Story by John Nhandara
THE country has witnessed an improvement in power supply, transmitting an average of over 1400 megawatts per day as of this Tuesday.
The country is making inroads in bridging the gap between electricity demand and supply, with statistics from ZESA Holdings indicating a total supply of about 1467 megawatts as of this Tuesday.
Kariba Hydro Power Station reportedly produced 600 megawatts this Tuesday, up from an average of 400 to 500 megawatts.
The increase has been attributed to an agreement reached between Zimbabwe and the Zambezi River Authority which paved the way for the revision of the country’s water allocation, allowing the country to increase generation at Kariba Hydro Power Station.
Hwange Thermal Power Station this Tuesday generated a total of 525 megawatts, with small thermals also contributing 33 megawatts, while independent power producers added 60 megawatts.
The power utility’s spokesperson Dr George Manyaya has attributed the improved power supply situation to the implementation of various measures that include the stabilisation of performance of Hwange Unit 7 which is undergoing commissioning test.

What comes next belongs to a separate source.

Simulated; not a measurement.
{"material": "HfNiGe", "space_group": "Pnma (62)", "method": "Plane-wave PAW DFT in our DFT code, on a perfect, fully ordered crystal, which may really be disordered, or stable only at another pressure or temperature. The main method, r²SCAN, relaxed it at 0 K within its space group, and searched its primitive cell for a lower electronic or magnetic state. Its Fermi surface is in r²SCAN, PBEsol, LAK (the meta-GGA of Lebeda, Aschebrock and Kümmel), HSE06 and r²SCAN with spin–orbit coupling, all from that structure and any moments, with no further search. Spin–orbit coupling is left out unless it's named. The interpolated bands were cut into sheets at a row of energies, for a thermal mean at 295 K, and Chambers's formula was summed over the electrons' semiclassical orbits on them, without magnetic breakdown. Except in any section on phonons, the scattering isn't calculated. Every state is assumed to have either the same mean free path λ or the same relaxation time, whose size then cancels from the weak-field Hall coefficient.", "definitions": "The Hall tensor R is that of E = (R B) × J, and is negative for electrons. Its mean is a third of its trace. The Hall density is 1/|eR|, from that mean, and counts the carriers only for a single round pocket. ρλ is the resistivity times an equal path, and its mean is that of the mean conductivity. The Hall mobility is the size of the mean R over the mean resistivity, so in an anisotropic metal it mixes directions. It's left out where the anisotropy is extreme, or puts it above the mobility for every choice of axes. The ballistic conductance is per area of the named plane. x lies along a, y in the plane of a and b, and z at right angles to both.", "tests": "Our tests, as shares of a Hall tensor's largest component (or of 0.5e-10 m³/C, if that is more), for assumed scattering: in the main method, finer meshes and sheets moved 4,153 metals' tensors at 0 K by a median 0.2%, nine in ten by 1% or less, and the worst by 56%. Coarser sheets, which stand in where the usual ones fail, moved about 60 mostly small cells' at 295 K by a median of under 1% (the larger ones' by under 2%), and by up to 13%, but for 145% in the most anisotropic. In PBEsol, VASP with BoltzTraP2 repeated 128 cells of up to 8 atoms within a median 3% for equal paths and 5% for equal times, though a tenth were over about 20% off, and the worst 74%. The finer settings moved the mean transverse magnetoresistance at 100 T nm by a median 0.3% of itself and up to 10%, and the coarser ones by up to 7%, where it's over 0.001%. HSE06's k-mesh is twice as coarse as the others', and neither it nor the phonons' meshes were tested.", "lab_check": "Our Hall coefficients missed their lab check, which was fixed beforehand for equal paths. In 15 nonmagnetic compounds at room temperature, two of them silicides and none an aluminide, the main method's differed from the measured ones by a median 61%, with one sign wrong, and 5 of 14 elements' signs were wrong too. For equal times the compounds' differed by 56%, with no sign wrong. With the phonons' own scattering they differed by 39%, with no sign wrong, in the 14 that gave a value. Most of the measurements are of films or were read off figures, and three doubtful ones were left out. Other studies of three of our worst misses, which we looked for only afterwards, differ from those used by up to tenfold and lie nearer to ours, so these figures may overstate our errors up to twofold.", "series": ["Crystals in Pnma with 4 Ge, 4 Ni and 4 X in the primitive cell: Hall coefficients", "Crystals in Pnma with 4 Ge, 4 Hf and 4 X in the primitive cell: Hall coefficients", "Crystals in Pnma with 4 Hf, 4 Ni and 4 X in the primitive cell: Hall coefficients"], "doubts": ["Some of these results are doubtful; see the notes after them."], "with_the_phonons'_scattering": "Its phonons weren't calculated, so its stability is unchecked too.", "Hall_coefficient_at_295_K_for_assumed_scattering_1e-10_m3_C": {"r²SCAN": {"equal_mean_free_paths": {"field along a": -157.0, "field along b": 3.21, "field along c": 102.0, "mean": -17.4}, "equal_relaxation_times": {"field along a": -158.0, "field along b": 31.6, "field along c": 111.0, "mean": -5.0}}, "PBEsol": {"equal_mean_free_paths": {"field along a": -124.0, "field along b": -14.4, "field along c": 80.8, "mean": -19.1}, "equal_relaxation_times": {"field along a": -124.0, "field along b": 20.8, "field along c": 97.2, "mean": -1.88}}, "LAK": {"equal_mean_free_paths": {"field along a": -182.0, "field along b": 17.7, "field along c": 110.0, "mean": -18.1}, "equal_relaxation_times": {"field along a": -175.0, "field along b": 39.6, "field along c": 108.0, "mean": -9.23}}, "HSE06": {"equal_mean_free_paths": {"field along a": -290.0, "field along b": 68.1, "field along c": 138.0, "mean": -27.9}, "equal_relaxation_times": {"field along a": -258.0, "field along b": 61.3, "field along c": 127.0, "mean": -23.3}}, "r²SCAN with spin–orbit coupling": {"equal_mean_free_paths": {"field along a": -155.0, "field along b": 3.8, "field along c": 98.2, "mean": -17.8}, "equal_relaxation_times": {"field along a": -141.0, "field along b": 34.9, "field along c": 118.0, "mean": 4.16}}}, "its_mean_for_equal_paths": {"sign": "All 5 methods with a value have it negative, though they share that assumption.", "range_across_methods_1e-10_m3_C": 10.5, "as_percent_of_their_mean_size": 52.0, "equal_times_give_the_opposite_sign_in": ["r²SCAN with spin–orbit coupling"]}, "from_that_mean": {"r²SCAN": {"sign": "as of electrons", "Hall_density_1e22_per_cm3": 0.36, "Hall_density_per_atom": 0.0544, "Hall_mobility_for_each_nm_of_path_cm2_V_s": 1.49}, "PBEsol": {"sign": "as of electrons", "Hall_density_1e22_per_cm3": 0.327, "Hall_density_per_atom": 0.0494, "Hall_mobility_for_each_nm_of_path_cm2_V_s": 1.88}}, "by_band_in_r²SCAN_for_equal_paths": {"about": "The bands near the Fermi level, upwards in energy, but for those with next to no part. Two that a screw axis sticks together on a face of the zone count as one.", "bands": [{"percent_of_the_conductivity": 41.9, "part_of_the_mean_Hall_coefficient_1e-10_m3_C": 67.9}, {"percent_of_the_conductivity": 58.1, "part_of_the_mean_Hall_coefficient_1e-10_m3_C": -85.2}]}, "magnetoresistance": {"about": "The rise of the resistivity in a field, in % and to no finer than 0.001, for equal paths. It depends only on the field times the path. A mean is over fields and currents along x, y and z. These values have no lab check.", "transverse_mean": {"r²SCAN": {"100 T nm": 3.7, "1000 T nm": 120.0}, "PBEsol": {"100 T nm": 4.1, "1000 T nm": 110.0}, "LAK": {"100 T nm": 3.9, "1000 T nm": 130.0}, "HSE06": {"100 T nm": 4.1, "1000 T nm": 170.0}, "r²SCAN with spin–orbit coupling": {"100 T nm": 6.0, "1000 T nm": 140.0}}, "longitudinal_mean": {"r²SCAN": {"100 T nm": 0.83, "1000 T nm": 12.0}, "PBEsol": {"100 T nm": 0.98, "1000 T nm": 13.0}, "LAK": {"100 T nm": 0.96, "1000 T nm": 12.0}, "HSE06": {"100 T nm": 0.84, "1000 T nm": 11.0}, "r²SCAN with spin–orbit coupling": {"100 T nm": 0.81, "1000 T nm": 8.9}}, "in_r²SCAN_at_100_T_nm": {"field along x": {"current along x": 1.3, "current along y": 5.2, "current along z": 6.9}, "field along y": {"current along x": 1.4, "current along y": 0.33, "current along z": 0.83}, "field along z": {"current along x": 4.1, "current along y": 3.6, "current along z": 0.86}}}, "Fermi_surface": {"r²SCAN": {"rho_lambda_1e-16_ohm_m2": {"along a": 179.0, "along b": 84.7, "along c": 119.0, "mean": 116.0}, "mean_speed_1e5_m_s": 2.99, "ballistic_conductance_1e15_S_m2": {"(001)": 0.0611, "(100)": 0.0442, "(010)": 0.0775, "(110)": 0.072, "(101)": 0.0573, "(011)": 0.075, "(111)": 0.0711}}, "PBEsol": {"rho_lambda_1e-16_ohm_m2": {"along a": 146.0, "along b": 78.5, "along c": 101.0, "mean": 102.0}, "mean_speed_1e5_m_s": 2.68, "ballistic_conductance_1e15_S_m2": {"(001)": 0.0716, "(100)": 0.0533, "(010)": 0.0857, "(110)": 0.0805, "(101)": 0.0681, "(011)": 0.0835, "(111)": 0.0797}}, "LAK": {"rho_lambda_1e-16_ohm_m2": {"along a": 199.0, "along b": 87.7, "along c": 137.0, "mean": 126.0}, "mean_speed_1e5_m_s": 3.2, "ballistic_conductance_1e15_S_m2": {"(001)": 0.0542, "(100)": 0.0401, "(010)": 0.0733, "(110)": 0.0678, "(101)": 0.0512, "(011)": 0.0707, "(111)": 0.0667}}, "HSE06": {"rho_lambda_1e-16_ohm_m2": {"along a": 251.0, "along b": 99.5, "along c": 193.0, "mean": 156.0}, "mean_speed_1e5_m_s": 4.34, "ballistic_conductance_1e15_S_m2": {"(001)": 0.0405, "(100)": 0.0312, "(010)": 0.0626, "(110)": 0.0576, "(101)": 0.0391, "(011)": 0.0594, "(111)": 0.0559}}, "r²SCAN with spin–orbit coupling": {"rho_lambda_1e-16_ohm_m2": {"along a": 179.0, "along b": 86.3, "along c": 126.0, "mean": 119.0}, "mean_speed_1e5_m_s": 2.86, "ballistic_conductance_1e15_S_m2": {"(001)": 0.0584, "(100)": 0.044, "(010)": 0.0757, "(110)": 0.0707, "(101)": 0.0554, "(011)": 0.0732, "(111)": 0.0695}}}, "at_0_K": {"Hall_coefficient_1e-10_m3_C": {"r²SCAN": {"equal_mean_free_paths": {"field along a": -218.0, "field along b": 51.9, "field along c": 127.0, "mean": -12.9}, "equal_relaxation_times": {"field along a": -186.0, "field along b": 44.7, "field along c": 120.0, "mean": -6.98}}, "PBEsol": {"equal_mean_free_paths": {"field along a": -213.0, "field along b": -57.4, "field along c": 62.2, "mean": -69.6}, "equal_relaxation_times": {"field along a": -165.0, "field along b": 37.0, "field along c": 108.0, "mean": -6.9}}, "LAK": {"equal_mean_free_paths": {"field along a": -233.0, "field along b": 56.4, "field along c": 128.0, "mean": -16.1}, "equal_relaxation_times": {"field along a": -199.0, "field along b": 48.9, "field along c": 114.0, "mean": -12.2}}, "HSE06": {"equal_mean_free_paths": {"field along a": -305.0, "field along b": 71.7, "field along c": 141.0, "mean": -30.9}, "equal_relaxation_times": {"field along a": -272.0, "field along b": 63.6, "field along c": 131.0, "mean": -25.7}}, "r²SCAN with spin–orbit coupling": {"equal_mean_free_paths": {"field along a": -219.0, "field along b": 61.6, "field along c": 126.0, "mean": -10.7}, "equal_relaxation_times": {"field along a": -178.0, "field along b": 49.0, "field along c": 125.0, "mean": -1.08}}}, "largest_change_of_a_component_with_finer_meshes_and_sheets_in_r²SCAN": {"equal_mean_free_paths": {"1e-10_m3_C": 0.17, "percent_of_the_largest_component": 0.1}, "equal_relaxation_times": {"1e-10_m3_C": 0.27, "percent_of_the_largest_component": 0.1}}}, "copper_calculated_likewise": {"Hall_coefficient_at_295_K_1e-10_m3_C": {"with_the_phonons'_scattering": {"r²SCAN": -0.399, "PBEsol": -0.389, "RPBE": -0.477}, "equal_mean_free_paths": {"r²SCAN": -0.357, "PBEsol": -0.358, "LAK": -0.35, "HSE06": -0.375}, "equal_relaxation_times": {"r²SCAN": -0.452, "PBEsol": -0.453, "LAK": -0.444, "HSE06": -0.472}}, "transverse_magnetoresistance_at_100_T_nm_percent": {"r²SCAN": 0.027, "PBEsol": 0.027, "LAK": 0.027, "HSE06": 0.028}}, "structure_in_r²SCAN": {"conventional_cell": {"lengths_A": [6.4896, 3.8487, 7.2688], "angles_deg": [90.0, 90.0, 90.0]}, "primitive_vectors_A": [[6.4896, 0.0, 0.0], [0.0, 3.8487, 0.0], [0.0, 0.0, 7.2688]], "fractional_sites": [["Hf", 0.0183, 0.25, 0.1902], ["Hf", 0.4817, 0.75, 0.6902], ["Hf", 0.9817, 0.75, 0.8098], ["Hf", 0.5183, 0.25, 0.3098], ["Ni", 0.1392, 0.25, 0.5624], ["Ni", 0.3608, 0.75, 0.0624], ["Ni", 0.8608, 0.75, 0.4376], ["Ni", 0.6392, 0.25, 0.9376], ["Ge", 0.2654, 0.25, 0.8852], ["Ge", 0.2346, 0.75, 0.3852], ["Ge", 0.7346, 0.75, 0.1148], ["Ge", 0.7654, 0.25, 0.6148]]}, "notes_on_the_results": {"doubts": ["In HSE06 its Fermi surface is small, so a slight shift of its bands or slight doping could change these values greatly.", "In r²SCAN its bands' parts of the mean Hall coefficient for equal paths nearly cancel, so unequal scattering could change even its sign.", "In r²SCAN its ρλ differs 2.1-fold between directions, so a polycrystal's Hall coefficient can lie far from this mean."]}, "run_times": ["r²SCAN relaxation of the crystal, with a search for lower electronic states, in our DFT code (12 atoms): 182 s on 32 vCPUs (AMD EPYC).", "r²SCAN Fermi sheets at 295 K, with their orbits in a magnetic field, in our DFT code (12 atoms): 246 s on 16 vCPUs (Intel Xeon).", "r²SCAN Fermi sheets at 0 K, with their orbits in a magnetic field, in our DFT code, 2 runs (12 atoms): 129 to 176 s each on 16 vCPUs (AMD EPYC 9755, Intel Xeon).", "PBEsol Fermi sheets at 295 K, with their orbits in a magnetic field, in our DFT code (12 atoms): 66 s on 16 vCPUs (AMD EPYC).", "PBEsol Fermi sheets at 0 K, with their orbits in a magnetic field, in our DFT code (12 atoms): 17 s on 16 vCPUs (AMD EPYC 9R45).", "LAK Fermi sheets at 295 K, with their orbits in a magnetic field, in our DFT code (12 atoms): 164 s on 16 vCPUs (Intel Xeon).", "LAK Fermi sheets at 0 K, with their orbits in a magnetic field, in our DFT code (12 atoms): 56 s on 16 vCPUs (Intel Xeon).", "HSE06 Fermi sheets at 295 K, with their orbits in a magnetic field, in our DFT code (12 atoms): 202 s on 16 vCPUs (AMD EPYC).", "HSE06 Fermi sheets at 0 K, with their orbits in a magnetic field, in our DFT code (12 atoms): 158 s on 16 vCPUs (Intel Xeon).", "r²SCAN with spin–orbit coupling Fermi sheets at 295 K, with their orbits in a magnetic field, in our DFT code (12 atoms): 446 s on 16 vCPUs (AMD EPYC).", "r²SCAN with spin–orbit coupling Fermi sheets at 0 K, with their orbits in a magnetic field, in our DFT code (12 atoms): 182 s on 16 vCPUs (AMD EPYC)."]}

form gaseous acetylacetonates. In the first two groups its values mostly lie above the enthalpies. On r²SCAN+rVV10's structures the four shares were 4, 8, 50 and 52% in HSE06-D3(BJ); 11, 10, 39 and 46% in rev-vdW-DF2; 43, 42, 41 and 53% in RPBE; 4, 5, 35 and 24% in ωB97M-V.", "Energies are electronic ones, extrapolated to no smearing, with no zero-point, thermal or entropy terms and no spin–orbit coupling. They hold for this slab and coverage, and the slab's size wasn't varied for this case."], "doubts": ["Some of these results are doubtful; see the notes after them."], "reacting_bonds": {"site_and_mechanism": "Nb goes to a terminal O of the same Mo atom", "bonds_to_form": ["F76–Mo55", "Nb73–O64"], "bonds_to_break": ["Nb73–F76"], "bonds_free_to_break_or_stay": ["O64–Mo55"]}, "outcome": "One saddle was found on the path.", "values": [{"quantity": "barrier", "definition": "The energy of the saddle less that of the path's start.", "eV": {"r²SCAN+rVV10": 0.94, "HSE06-D3(BJ)": 1.19, "rev-vdW-DF2": 1.04, "RPBE": 1.45, "ωB97M-V": 1.19}, "agreement": "The slab's 4 methods with dispersion span 0.25 eV, or 27% of r²SCAN+rVV10's value.", "zero_point_term_to_add_eV": {"r²SCAN+rVV10": 0.01}}, {"quantity": "saddle's energy from the gas", "definition": "The energy of the saddle less that of the reactants apart. It's negative where the saddle lies below the gas's level.", "eV": {"r²SCAN+rVV10": 0.22, "HSE06-D3(BJ)": 0.58, "rev-vdW-DF2": 0.55, "RPBE": 1.71, "ωB97M-V": 0.52}, "agreement": "The slab's 4 methods with dispersion agree on the sign, and span 0.36 eV, or 164% of r²SCAN+rVV10's value. RPBE, without dispersion, has the same sign as r²SCAN+rVV10.", "zero_point_term_to_add_eV": {"r²SCAN+rVV10": 0.03}}, {"quantity": "reverse barrier", "definition": "The energy of the saddle less that of the path's end.", "eV": {"r²SCAN+rVV10": 0.32, "HSE06-D3(BJ)": 0.34, "rev-vdW-DF2": 0.36, "RPBE": 0.42, "ωB97M-V": 0.29}, "agreement": "The slab's 4 methods with dispersion span 0.07 eV, or 22% of r²SCAN+rVV10's value.", "zero_point_term_to_add_eV": {"r²SCAN+rVV10": 0.01}}, {"quantity": "largest rise", "definition": "Each method's own largest rise from one state to a later one, between the reactants and the products, among the states that it calculated. In r²SCAN+rVV10 it's from the path's start to the saddle.", "eV": {"r²SCAN+rVV10": 0.94, "HSE06-D3(BJ)": 1.19, "rev-vdW-DF2": 1.04, "RPBE": 1.71, "ωB97M-V": 1.19}, "agreement": "The slab's 4 methods with dispersion span 0.25 eV, or 27% of r²SCAN+rVV10's value.", "zero_point_term_to_add_eV": {"r²SCAN+rVV10": 0.01}}, {"quantity": "adsorption energy", "definition": "The energy of the path's start less that of the reactants apart. It's negative where the gas binds. That state is a chemically bound adduct, with Nb73–O64 formed. Only places near the reacting sites were searched.", "eV": {"r²SCAN+rVV10": -0.72, "HSE06-D3(BJ)": -0.61, "rev-vdW-DF2": -0.49, "RPBE": 0.26, "ωB97M-V": -0.67}, "agreement": "The slab's 4 methods with dispersion agree on the sign, and span 0.23 eV, or 32% of r²SCAN+rVV10's value. RPBE, without dispersion, has the opposite sign to r²SCAN+rVV10.", "zero_point_term_to_add_eV": {"r²SCAN+rVV10": 0.03}}, {"quantity": "reaction energy", "definition": "The energy of the path's end less that of the reactants apart. It's negative where the step releases energy. The product is the minimum in which this path ends, and may not be the lowest.", "eV": {"r²SCAN+rVV10": -0.1, "HSE06-D3(BJ)": 0.24, "rev-vdW-DF2": 0.19, "RPBE": 1.29, "ωB97M-V": 0.23}, "agreement": "The slab's 4 methods with dispersion disagree on the sign, and span 0.34 eV. RPBE, without dispersion, has the opposite sign to r²SCAN+rVV10.", "zero_point_term_to_add_eV": {"r²SCAN+rVV10": 0.03}}, {"quantity": "reaction energy to the lowest product found", "definition": "The same equation's energy, to the lowest product of a separate search over sites and conformers, which a learned potential proposed and DFT relaxed. No path to that product was calculated. This case's series take this value. Its route or site: Nb goes to a terminal O that isn't bonded to that Mo atom. In it Mo55 is bonded to O64, O46, F78, O37 and O48; O70 is bonded to Mo61 and Nb73; Nb73 is bonded to F77, F76, F74, F75, O70 and O67; F78 is bonded to Mo55.", "eV": {"r²SCAN+rVV10": -0.19, "HSE06-D3(BJ)": -0.11, "rev-vdW-DF2": 0.06, "RPBE": 0.95, "ωB97M-V": 0.05}, "agreement": "The slab's 4 methods with dispersion disagree on the sign, and span 0.25 eV, or 132% of r²SCAN+rVV10's value. RPBE, without dispersion, has the opposite sign to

“There has been an improved power supply situation in the country which has resulted in reduced load curtailment. This has been as a result of the implementation of various measures. Barring unforeseen technical challenges, we expect the electricity supply situation to continuously improve as we ramp up generation at the Hwange power station.
“Likewise, a lot of technical processes are ongoing in preparation for the impending synchronisation of Hwange unit 8 which will add 300MW megawatts. Furthermore, we have been ranging worth Zambezi River Authority for more water allocation and we can confirm that we have been allowed to increase generation for limited periods,” said Dr Manyaya.
The 1467 megawatts power supply is a significant improvement considering that electricity demand is forecast to be around 1700 megawatts per day.
The imminent synchronisation of Hwange Unit 8 is expected to add another 300 megawatts to the national grid.